Introduction

In the ever-evolving financial market, investors and financial analysts are consistently seeking ways to gain an edge in predicting stock price movements. Financial Metrics derived from financial statements are widely used as indicators of a company's performance and can provide valuable insights into its future prospects. This project aims to develop a machine learning model to predict the percentage change in stock prices of top listed US companies from 2002 to 2022, using key financial metrics derived from their financial statements. By accurately predicting stock price percentage change, this model can potentially serve as a valuable decision-making tool for investors and analysts, enabling them to make more informed investment decisions and optimise their portfolio management strategies. The success of this model will be evaluated based on its predictive accuracy and its ability to outperform conventional forecasting methods in predicting stock price movements, such as fundamental analysis or technical analysis.

Methodology

Data Pipeline

To efficiently manage free flow of data right from data extraction to modelling, construction of data pipelines is undertaken.

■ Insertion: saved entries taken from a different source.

{"compound": "free-standing (001) slab of tetragonal (P42/nmc) Hf0.5Zr0.5O2 with 5 cation layers", "system": "indices based on a 3.6 × 3.6 × 5.2 Å unit cell, layered Hf/Zr ordering, bare surfaces", "method": "one-shot HSE06 on r²SCAN+rVV10 orbitals and geometries", "remark": "not checked against measurements", "surface energy (mean of both faces) [J/m²]": 1.3, "energy relative to the bulk monoclinic (P21/c) phase [meV per cation]": 538.5, "energy of the crystal that it was cut from relative to the bulk monoclinic (P21/c) phase [meV per cation]": 125.5}
{"compound": "vacuum-separated ZrO2 (-111) slab containing 5 cation layers and constructed from the monoclinic structure (space group P21/c)", "system": "-3% in-plane biaxial strain, unpassivated", "method": "one-shot HSE06 on r²SCAN+rVV10 orbitals and geometries", "remark": "not checked against measurements", "surface energy (mean of both faces, relative to the equally strained crystal) [J/m²]": 0.9, "energy relative to the bulk monoclinic (P21/c) phase without strain [meV per cation]": 327.8, "energy of the equally strained crystal that it was cut from relative to the bulk monoclinic (P21/c) phase without strain [meV per cation]": 87.5}
{"compound": "a free-standing (011) film of 8 cation layers cut from monoclinic (P21/c) HfO2", "system": "with 3 × (O replaced by 2 F) on each face per 37 Å² cell", "method": "LDA on r²SCAN+rVV10 geometries", "remark": "not checked against measurements", "surface energy (mean of both faces, relative to the crystal and free HF and H2O at 0 K) [J/m²]": -0.8, "energy relative to the bulk monoclinic (P21/c) phase and free HF and H2O at 0 K [meV per cation]": -220.7, "energy change from the bare film (per O replaced by 2 F, taking up HF and giving off H2O, negative if favorable) [eV]": -2.010, "magnitude of the difference between its faces' vacuum levels [eV]": 0.00}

Calculated properties

| formula | space group | theory | remark | near-Fermi-level density of states (DOS, window half-width ≈ 0.4 eV) [states/eV per atom] |
|---|---|---|---|---|
| Hf2Ti2SSe7 | P3m1 | HSE06+D3(BJ) | doubtful: the average over energy may be far from the value at the Fermi level itself, and can even change the other way | 0.086 |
a-HfO₂ with OH coverage of 6.7 nm⁻², F atom (bonded to Si; accepting an H bond from O; one of 2 alike) of intact adsorbed SiF4, 0.84 nm⁻² coverage by PBEsol ΔSCF on r2SCAN+rVV10 geometries (remark: its lab check passed, but had no case like this; one small patch, and a learned potential made the glass) → core-level F 1s binding energy (from the vacuum level of the adsorbate-free surface, calibrated to one measured line) 689.89 eV
2×1-reconstructed Si(100) slab with both atoms of every dimer singly F-terminated, surface F atom (bonded to Si, and to Hf of the adsorbate; level with the adsorbate-free surface's top heavy atom; one of 2 alike) beside reacted HfCl4 (split into Cl3FHf (with F from the slab, on F) and Cl (on Si)), 0.85 nm⁻² coverage by r2SCAN ΔSCF on r2SCAN+rVV10 geometries (remark: its lab check passed, but had no case like this; other products may be lower) → core-level F 1s binding energy (from the vacuum level of the adsorbate-free surface, calibrated to one measured line) 692.12 eV
bare α-Al2O3(0001), F atom (bonded to B; one of 2 alike) of intact adsorbed BF3, coverage 0.73 per nm² by HSE06 ΔSCF on r2SCAN+rVV10 geometries (remark: its lab check passed, but had no case like this; partly dissociated, with a bond stretched by over 18%) → core-level F 1s binding energy (from the vacuum level of the adsorbate-free surface, calibrated to one measured line) 691.29 eV
β-Si3N4(0001) with 6.0 NH2 and 6.0 NH per nm², F atom (in ClF, which has no bond to the surface; bonded to Cl; accepting an H bond from N) of reacted ClF3 (split into ClF2 (with no bond to the surface) and F (on N)), coverage 0.67 per nm² by HSE06 ΔSCF on r2SCAN+rVV10 geometries (remark: its lab check passed, but had no case like this; other products may be lower; less sure, as electrons probably drifted into a level that the hole pulls down) → core-level F 1s binding energy (from the vacuum level of the adsorbate-free surface, calibrated to one measured line) 688.40 eV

Task: estimate the r²SCAN result for tetragonal CaCuPtGe$_{2}$ (I$\bar{4}$m2).
Answer: cell parameter a 4.210 angstrom and c lattice constant 10.22 angstrom

Task: estimate the GGA-PBEsol result for a W dopant on a Ti site (site 3 of 3) in monoclinic MgTi$_{5}$N$_{6}$ (C2/m) (substituted fraction x = 1/15).
Answer: substitution energy E$_{sub}$ 3.07 eV

Q: What does GGA-PBEsol give for neutral antisite Zr on the Hf sublattice (next to 1 C and 5 N) in tetragonal HfZrCN (P4mm) (pure-element reservoirs, 48-atom supercell)?
A: The defect formation enthalpy ΔH$_{f}$ is -0.07 eV.

Q: What does r²SCAN+rVV10 give for a neutral In monovacancy (VIn) (site 1 of 2) in Rh4NiZnIn2 (P4/mmm, no. 123) (vs. pure elements, 32 atoms/cell)?
A: The defect formation enthalpy ΔH$_{f}$ is 3.51 eV.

| crystal | symmetry | functional | remark | CBM effective mass [m_e] |
|---|---|---|---|---|
| SnWO5 | Cm | AM05 | doubtful | 0.64 |
| AlAsO4 | F-43m | PBEsol | - | 0.50 |
| ordered Mg0.5Cd0.5S0.75Se0.25 | Cm | r²SCAN | - | 0.22 |
| RuBiSe | P21/c | r²SCAN | - | 0.49 |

orthorhombic NiSi (Pnma, #62), H interstitial (H_i), in the lowest-lying minimum on its diffusion path by RPBE (remark: not checked against measurements) -> defect relaxation volume 3.2 Å³
gas-phase reaction SiF3(OEt) → SiF3 + OEt by ωB97M-V//PBE0-D3(BJ) (remark: not checked against measurements) -> bond dissociation enthalpy (BDE) at 298 K 524.2 kJ/mol, ΔGr at 298 K and 1 bar 469 kJ/mol, ΔGr at 500 K and 1 bar 430 kJ/mol, ΔGr at 700 K and 1 bar 390 kJ/mol
the gas-phase reaction Zr2F8 → 2 ZrF4 by CCSD(T)//PBE0-D3(BJ) (remark: not checked against measurements) -> enthalpy of dissociation at 298 K 104.5 kJ/mol
isolated W adatom on Rh(111) by transition-state theory on r2SCAN+rVV10 with PBEsol's prefactor (remark: this method missed its lab check on barriers; the slab's magnetism may be an artefact) -> k_hop per path along the easiest direction (T = 25 °C) 42000 s⁻¹, k_hop per path along the easiest direction (T = 100 °C) 1.6e+06 s⁻¹, k_hop per path along the easiest direction (T = 250 °C) 9.7e+07 s⁻¹, k_hop per path along the easiest direction (T = 400 °C) 9.6e+08 s⁻¹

These data pipelines are constructed using Mage - an Apache Airflow alternative and was used extensively to schedule, manage and orchestrate the entire dataflow

Architecture

Data Collection

Data is collected from 3 disparate sources and then collated to generate a novel dataset for the purpose of this project. This was made possible by building a Mage data pipeline to handle recursive data pull requests and simultaneous insertion into a database.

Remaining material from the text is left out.